Recorded Presentation (mp4)

This webinar is aimed at decision-makers with responsibility for the reliability and sustainability of their DoD electronic systems. Unintended/uncontrolled introduction of lead-free electronic parts and assemblies has negatively impacted the DoD in systems. The DoD has unique harsh environment long life systems needs and owns equipment longer than some companies exist. To help the DoD maintain low systems risk while leveraging low cost available commercial-off-the-shelf (COTS) electronics, the Strategic Environmental Research and Development Program (SERDP) and the Environmental Security Technology Certification Program (ESTCP) have established lead-free solder research programs. Fatigue life requirements and failure consequences vary greatly over different DoD applications and lead-free solders are not form-fit-function replacements for heritage tin-lead solders. The transition from tin-lead solder to Lead-free solder requires adjustments to design rules, fatigue modeling, qualification testing to counter the effects of lead-free solder joint aging, interfacial fractures modes, and printed circuit board pad cratering failures. The lead-free solder microstructural evolution and its impacts on fatigue testing and modeling will be reviewed. The present discussion will focus on tin-silver-copper (Sn-Ag-Cu), the current mainstream surface mount lead-free alloy. Systems Engineering specifications must require interconnect material configuration control, have a clear understanding the new lead-free material set(s) performance, develop a consensus on the analysis/test protocols needed to validate their performance, and establish a sustainment/repair logistics plan.
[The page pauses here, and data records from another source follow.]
We ran r2SCAN+rVV10 shifted to the HSE06 gap on C18H17ClO2S in P-1 and found that its refractive index at 589 nm (at 42° from c) is 1.71, its refractive index at 589 nm (at 44° from b) is 1.87 and its refractive index at 589 nm (at 29° from a) is 2.01.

HSE06 on r2SCAN geometries predicts that a Zn atom (bonded to 4 O; to 5 O without the defect; 1.91 Å from the defect) at an O vacancy (charge +2; the missing O was bonded to 1 In, 1 Ga and 2 Zn; nearest metals Zn at 1.9 Å, Ga at 2.1 Å, Zn at 2.5 Å, In at 3.0 Å and Ga at 3.1 Å) in non-crystalline InGaZnO4 (remark: such values missed their lab check; a learned potential made the glass) has a quadrupole coupling C_Q of ⁶⁷Zn of 31.1 MHz. transition-state theory on r2SCAN+rVV10 gives the reaction O-H* + Ru(cymene)(chd) → O-Ru(cymene)(chd·H)* (Ru(cymene)(chd) = (1,3-cyclohexadiene)(p-cymene)ruthenium) at a full inhibitor layer of (dimethylamino)trimethylsilane (bound by SiMe3(NMe2) + H* → SiC3H9* + C2H7N; 2.8 per nm²) on amorphous SiO2 film surface with an areal OH density of 4.1/nm² (in-plane cell area 1.45 nm², pressure of the gas 10 Pa) (remark: not checked against measurements; a spectator ligand has slipped on or left its metal; one patch of a glass that a learned potential made; the slab has a lower form; with estimated vibrations) a Arrhenius activation energy of the reaction from the adsorbed state (250 °C) of 3.06 eV, a log10 of the prefactor of the reaction from the adsorbed state in s⁻¹ (250 °C) of 12.0, a log10 of the rate constant of the reaction from the adsorbed state in s⁻¹ (250 °C) of -17.6, a log10 of the reverse rate constant in s⁻¹ (250 °C) of 4.0 and a log10 of the forward rate per site in s⁻¹, ignoring the reverse reaction (250 °C) of -26.9.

According to r2SCAN+U, Fr2WF6 (I4/mmm) has a theoretical energy band gap of 2.35 eV. At the r2SCAN+rVV10 level, Se2S (P1) shows a theoretical energy band gap of 1.40 eV. At the HSE06 hybrid DFT level, ilmenite-type NaBiO3 shows a theoretical energy band gap of 2.65 eV. In the lab, it shows a band gap of 2.62 eV. At the HSE06 hybrid DFT level, SrAsH (#11) shows a theoretical energy band gap of 1.24 eV. According to HSE06 hybrid DFT, RaMg2(AsO4)2 (#148) has a theoretical energy band gap of 5.68 eV. At the r2SCAN meta-GGA level, Ti2Mo4Ga3C3 (#15) shows a theoretical energy band gap of 0.00 eV. According to HSE06 hybrid DFT, Cu2CoCl4 (#121) has a theoretical energy band gap of 3.04 eV. At the HSE06 hybrid DFT level, LiAc(SO4)2 (P-3m1) shows a theoretical energy band gap of 7.35 eV. According to r2SCAN meta-GGA, La4GeBi (#15) has a theoretical energy band gap of 0.00 eV. At the HSE06 hybrid DFT level, C9H7AgN2 (#4) shows a theoretical energy band gap of 3.78 eV. At the r2SCAN meta-GGA level, La4Ce3TbN8 (#166) (remark: 4f levels left out) shows a theoretical energy band gap of 0.00 eV. According to r2SCAN meta-GGA, Sr2Pd4Si3 (#64) has a theoretical energy band gap of 0.00 eV. At the HSE06 hybrid DFT level, C5H5N3O (P21/c) shows a theoretical energy band gap of 4.22 eV. At the HSE06 hybrid DFT level, SrCaMnTe3 (#63) shows a theoretical energy band gap of 2.17 eV. According to r2SCAN meta-GGA, Zr6RuGa2 (#189) has a theoretical energy band gap of 0.00 eV. According to GW (G0W0 from r2SCAN), delafossite AgCrO2 has a theoretical energy band gap of 2.48 eV. Measurements on AgCrO2 (R-3m) find a band gap of 1.68 eV. At the r2SCAN meta-GGA level, La5NiSn2 (Pbam) shows a theoretical energy band gap of 0.00 eV. According to r2SCAN+U, YbUO4 (#166) has a theoretical energy band gap of 0.00 eV. According to HSE06 hybrid DFT, Cs2KWF6 (#166) has a theoretical energy band gap of 2.65 eV. At the r2SCAN meta-GGA level, Y6RhGa2 (#189) shows a theoretical energy band gap of 0.00 eV. At the HSE06 hybrid DFT level, AgCu2InS4 (#121) shows a theoretical energy band gap of 0.00 eV. According to HSE06 hybrid DFT, Ba2Ca2BiSbSe (#107) has a theoretical energy band gap of 0.97 eV. At the HSE06 hybrid DFT level, Ac2HgOsO8 (#12) shows a theoretical energy band gap of 1.98 eV. According to GW (G0W0 from r2SCAN), K2YNb5O15 (#65) has a theoretical energy band gap of 3.20 eV.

This presentation is the second in a three part series and follows the “DoD Program Managers Lead-free Overview webinar” available at http://www.calce.umd.edu/seminars/PM-LF-Webinar-2016-10-12.htm. The tin whisker risk webinar will follow in the coming months.

Topics Covered:

• Lead-free interconnect failure modes
• Lead-free assembly testing
• Modeling vibration
• Modeling thermal cycling and lead-free solder creep
• Realistic service: Combining thermal cycling and vibration
• Environmental screening considerations
• Support resources

About the presenters:

Peter Borgesen earned a PhD in Physics from University of Aarhus in Denmark, worked at national laboratories there and in Germany, and came to the US in 1986 to work in the Materials Science department at Cornell University. In 1994 he was recruited by Universal Instruments to manage a multi-million dollar process research effort funded by an international consortium of companies from across the electronics industry. After 15 years he left to join Binghamton University (SUNY) where he is a professor of Systems Science & Industrial Engineering and a member of the Materials Science program. Dr. Borgesen served as a subject matter expert on phase I and II of the 2009 Lead-free Manhattan Project sponsored by Office of Naval Research in conjunction with the Joint Defense Manufacturing Technical Panel (JDMTP). He is a principle investigator on SERDP program WP-1751.
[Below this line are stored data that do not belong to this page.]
Calculated properties

Compound, Symmetry, Theory, Result
CaCu₃Ni₄O₁₂, "Im-3, #204", r2SCAN+U, magnetic moment at the Ni site 1.04 μ_B; magnetic moment at the O site -0.11 μ_B
MoTe₆W₂, "P-6m2, #187", DFT-HSE06, calculated min. direct gap 1.28 eV; calculated band gap in the presence of spin-orbit coupling 0.88 eV; calculated minimum direct band gap with spin-orbit coupling 0.90 eV
F₅KLiPd, "C2/c, #15", DFT-r2SCAN, NN Li–F separation 1.90 angstrom; NN Pd–F separation 1.96 angstrom; NN K–F separation 2.58 angstrom
Ga₃InSr, "Cmcm, #63", DFT-r2SCAN, Re(ε) at 633 nm -0.43; ε2 at 633 nm 29
Ag₈Se₆Te, "Pmn2₁, #31", DFT-r2SCAN, formation enthalpy -0.1 eV atom⁻¹
K2CeAg2Se4, C2/m, r2SCAN+rVV10, ⟨V_Bader⟩(K) 21.3 Å^3; ⟨V_Bader⟩(Ag) 20.2 Å^3; ⟨V_Bader⟩(Ce) 19.4 Å^3; ⟨V_Bader⟩(Se) 34.1 Å^3
Fe₇Ta₂, "Fmmm, #69", DFT-r2SCAN, ρλ product along the least favorable axis 29.9 ×10⁻¹⁶ Ω m²; spin polarization P of the electric current 51 %
La2MgPd5, I4mm, DFT-r2SCAN, "plasma frequency ωp 3.05 eV; Fermi velocity vF (rms) 4.10 ×10⁵ m/s; resistivity–mean free path product (ρλ) 25.2 ×10⁻¹⁶ Ω m²; ħω_p,min 2.84 eV; maximum plasma frequency 3.15 eV; product of bulk resistivity and mean free path (ρ0λ) along the optimal axis 23.3 ×10⁻¹⁶ Ω m²"
C₈H₇N₃O₃, "Cc, #9", r2SCAN+rVV10, electron effective mass in a direction tilted 21 degrees from the perpendicular to the ab plane 7.3 mₑ; electron effective mass along an axis tilted 11 degrees from [10−1] 12 mₑ
Ir₂S₂Sc₇, "Imm2, #44", DFT-r2SCAN, Fermi-level density of states g(EF) in the presence of SOC 0.50 per eV per atom; cohesive energy with SOC 5.48 eV atom⁻¹
K₃O₆Sc₂Tl, "C2/m, #12", DFT-r2SCAN, Vzz(Tl) 13.9 ×10²¹ V/m²; quadrupole asymmetry parameter for thallium 0.05; Vzz(Sc) 2.11 ×10²¹ V/m²; quadrupole asymmetry parameter for scandium 0.01; Sc NQCC (absolute value) 11.2 MHz; position of the highest-frequency peak in the scandium NQR spectrum 2.40 MHz
Ga₃NiV₁₂, "Pmmm, #47", DFT-r2SCAN, net spin moment 0.0 μ_B/atom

Indranath Dutta is Professor of Mechanical and Materials Engineering at Washington State University (WSU), where he also served as Director of the Materials Science and Engineering Program during 2010-2014 and Associate Dean of the College of Engineering and Architecture during 2011-2013. He received a B. Tech. from the Indian Institute of Technology (Kharagpur) in 1983, a M.S. from Case Western Reserve University in 1985, and a PhD from the University of Texas at Austin in 1988. Prior to joining WSU, he was Professor of Materials Science and Mechanical Engineering at the Naval Postgraduate School (1988-2008). He has held visiting positions at the Air Force Research Laboratory (1995), the University of Oxford (1996), MOTOROLA (2000), INTEL Corporation (2001), and Nanyang Technological University, Singapore (2008). He is a Fellow of ASM International. Prof. Dutta's current research is in the area of multi-physics phenomena in multi-component materials systems, with emphasis on materials for microelectronics and meso-to-nanoscale electrically-activated manufacturing processes. He is a principle investigator on SERDP program WP-1751.
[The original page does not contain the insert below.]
DFT results

Ba2CaSeO6 (Fm-3m) by r2SCAN shifted to the HSE06 gap -> long-wavelength refractive index 1.92, high-frequency relative permittivity 3.69, index of refraction at 589 nm 1.95, Abbe number Vd 47, photon energy at which the direct absorption coefficient reaches 1 μm⁻¹ 4.94 eV, calculated excess of the optical onset over the energy gap 0.68 eV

Stephan Meschter is an engineer at BAE Systems Electronic Systems Division in Endicott, NY. He earned a PhD in Mechanical Engineering from Binghamton University and has 30 years of experience in advanced electronic packaging, failure analysis, and reliability testing at BAE Systems and its heritage companies (General Electric, Martin Marietta and Lockheed Martin). He has designed and evaluated electronic assemblies for power control, flight control and jet engine control systems used in spacecraft, aircraft and ground vehicles. Dr. Meschter served as a subject matter expert on phase I and II of the 2009 Lead-free Manhattan Project sponsored by Office of Naval Research in conjunction with the Joint Defense Manufacturing Technical Panel (JDMTP). Dr. Meschter is the principle investigator of two U.S. DoD Strategic Environmental Research and Development Projects (SERDP) that are examining corrosion induced whisker growth (WP1753) and conformal coatings for whisker mitigation (WP2213).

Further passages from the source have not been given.